I checked out a few online groups, expecting to find lists like mine, filled with leisure activities — Sunday brunch, that dream trip to Italy, etc. But what I found instead were photos of handwritten lists — “18 things to do in 2018” — that read more like to-do lists than recipes for happiness. Most items started with guilt-inducing words like finish (“finish the book on my nightstand”), no (“no soda”), and get (“get a new job”).
Admirable goals? Sure. But happy-making? I wasn’t convinced. I thought the purpose of a Happiness Project was to pinpoint what you need in life to feel content, not to burden yourself with more tasks.
Members also posted words of support and suggestions for apps and books related to one another’s project goals. And, less than a month into 2018, people were already posting progress updates on their declarations to, say, buy a musical instrument or book date-night restaurant reservations.
The accountability aspect of the whole thing — proving to strangers that items are getting crossed off — made me uncomfortable. I wasn’t sure if I was being close-minded, though, so I asked a few friends to weigh in.
“A group that holds you accountable for losing 10 pounds or doing meatless meals every Monday isn’t going to bring anyone joy,” said Jennifer Folsom, a consultant and mother of three who’s writing a book about work-life balance. While Folsom loves Rubin’s Happiness Project book, she says HPGs aren’t her cup of tea.
“My husband changing the sheets on our bed without my asking? Pure joy,” said Folsom. “Forget the unread book on my nightstand.”
Melanie Padgett Powers, a freelance writer/editor who participates in a Facebook HPG, regularly listens to Rubin’s Happier podcast, and created a list of 32 things to try in 2018, is, quite obviously, a fan of the movement. An effective way to create a Happiness Project, she believes, is to ask yourself what you’ve always wanted to do, or enjoyed as a kid but gave up. “I look at my Happiness Project as more of a bucket list for the year,” said Powers, who’s currently taking a Spanish immersion course in Guatemala — the number-one thing on her list.
But a bucket list with 32, or even 18, activities still seems daunting to me. “People make this long list of things, and then when they don’t do them, it becomes a guilt list,” says Tracey Gritz, a productivity expert.
Gritz recommends picking just one or two things that speak to you. “People forget that there’s a difference between things that make you happy and generally being a happy person,” she said.
Reading that unread book on your nightstand, for instance, might feel good in the moment, but the bigger challenge, Gritz says, is figuring out how to reach a more enduring state of happiness — happiness that isn’t reliant on other people’s actions; happiness that persists even when your boss makes a snarky comment or an obnoxious driver cuts you off on the highway.
Ironically, the day before Gritz and I spoke, a driver did cut me off.

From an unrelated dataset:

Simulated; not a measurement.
{"formula": "KBaSbS4", "space_group": "P2_1/m", "property": "effective masses", "method": {"name": "r²SCAN+rVV10 without spin–orbit coupling or phonons, as the bare bands' conductivity masses, averaged over each edge's carriers at 300 K", "program": "The DFT code and BoltzTraP2 26.3.1", "known_error": "In our tests against HSE06 with spin–orbit coupling, r²SCAN's mean masses were 8% off for the electrons of 12 semiconductors and 13% off for the holes of nine, which were mostly too light."}, "notes": ["A carrier's mass is the harmonic mean over directions.", "The distance to the next band is the least at one k-point, among the states within 0.1 eV of the edge.", "Values are capped at 50 mₑ. A heavier mass is only rough, and the interpolation's noise can make it far too light.", "Coordinates of k are in the reciprocal axes of the conventional cell.", "The remaining notes are on the crystal's structure and ground state.", "The gap in r²SCAN+rVV10 is typically 20 to 30% too narrow, by our tests."], "values": {"electron_mass_mₑ": 0.62, "electron_masses_by_direction_mₑ": {"along b": 0.44, "at 8° from c": 0.58, "at 8° from the normal to the bc plane": 1.1}, "electron_density_of_states_mass_mₑ": 0.61, "effective_density_of_conduction_states_at_300_K_per_cm3": 1.2e+19, "conduction_bottom_at": "Γ", "distance_to_the_next_conduction_band_eV": 0.23, "hole_mass_mₑ": 0.84, "hole_masses_by_direction_mₑ": {"along b": 0.28, "along a": 40, "normal to the ab plane": "over 50"}, "hole_density_of_states_mass_mₑ": 4.5, "effective_density_of_valence_states_at_300_K_per_cm3": 2.4e+20, "valence_top_at": "zone-boundary point k = (0, 0, 0.5)", "distance_to_the_next_valence_band_eV": 0.14}, "structure": {"cell": {"a": 7.203, "b": 6.957, "c": 8.762, "beta": 107.33}, "sites": [["K", "2e", 0.2245, 0.25, 0.4327], ["Ba", "2e", 0.2685, 0.25, 0.9442], ["Sb", "2e", 0.7105, 0.25, 0.7922], ["S", "2e", 0.8856, 0.25, 0.0661], ["S", "2e", 0.9117, 0.25, 0.6291], ["S", "4f", 0.5008, 0.012, 0.2555]], "relaxed_in": "r²SCAN+rVV10", "starting_structure": "a calculated one from the Alexandria database"}, "ground_state": {"method": "r²SCAN+rVV10", "program": "dft", "energy_above_hull_meV_per_atom": 19, "magnetic_order": "none"}, "notes_on_the_results": {"notes": ["The valence band comes within 0.02 eV of its top at Γ too.", "Holes, whose edge lies at the zone-boundary point k = (0, 0, 0.5): 0.28 mₑ along b, 39.5 along a and 630 normal to the ab plane, with a harmonic mean of 0.84. Their band comes within 0.02 eV of that edge at Γ, where the gap counts as direct. Their density-of-states mass, with all bands and valleys, is 4.48 mₑ. At the edge's own wavevector, the next band lies 0.21 eV lower. Among the states within 0.1 eV of the edge, that vertical distance falls to about 0.14 eV."]}, "run_times": {"this_property": ["r²SCAN+rVV10 single point with band energies, 6 runs (14 atoms, 24 k-points): from 7 s (bands at 42 k-points) to 41 s (bands at 320 k-points) on 16 vCPUs, summing to 2.3 min.", "r²SCAN+rVV10 single point with band energies (14 atoms, 24 k-points, bands at 1 k-point): 14 s on 4 vCPUs (Intel Xeon).", "BoltzTraP2, band interpolation and Boltzmann transport (14 atoms, 7 bands, 668 irreducible k-points): 17 s on 4 vCPUs (Intel Xeon).", "Together these used 39 vCPU-minutes."]}}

All I could think about was catching up to him to shoot him “the look,” even if I had to cut off someone else to do it. But he drove away too quickly and, soon enough, my road rage was gone.
When I told Gritz about the incident, she suggested that one way to stay happier in a moment like that would be to say, out loud, “Drive safely my friend,” rather than honk my horn and scream obscenities. That way, I’d be “shifting the negative energy.”
I thought she might be onto something. So, I decided to give “shifting the negative energy” a try in 2018, along with watching more movies, taking more walks, and reading more books. And, no, I’m not looking for anyone to hold me accountable.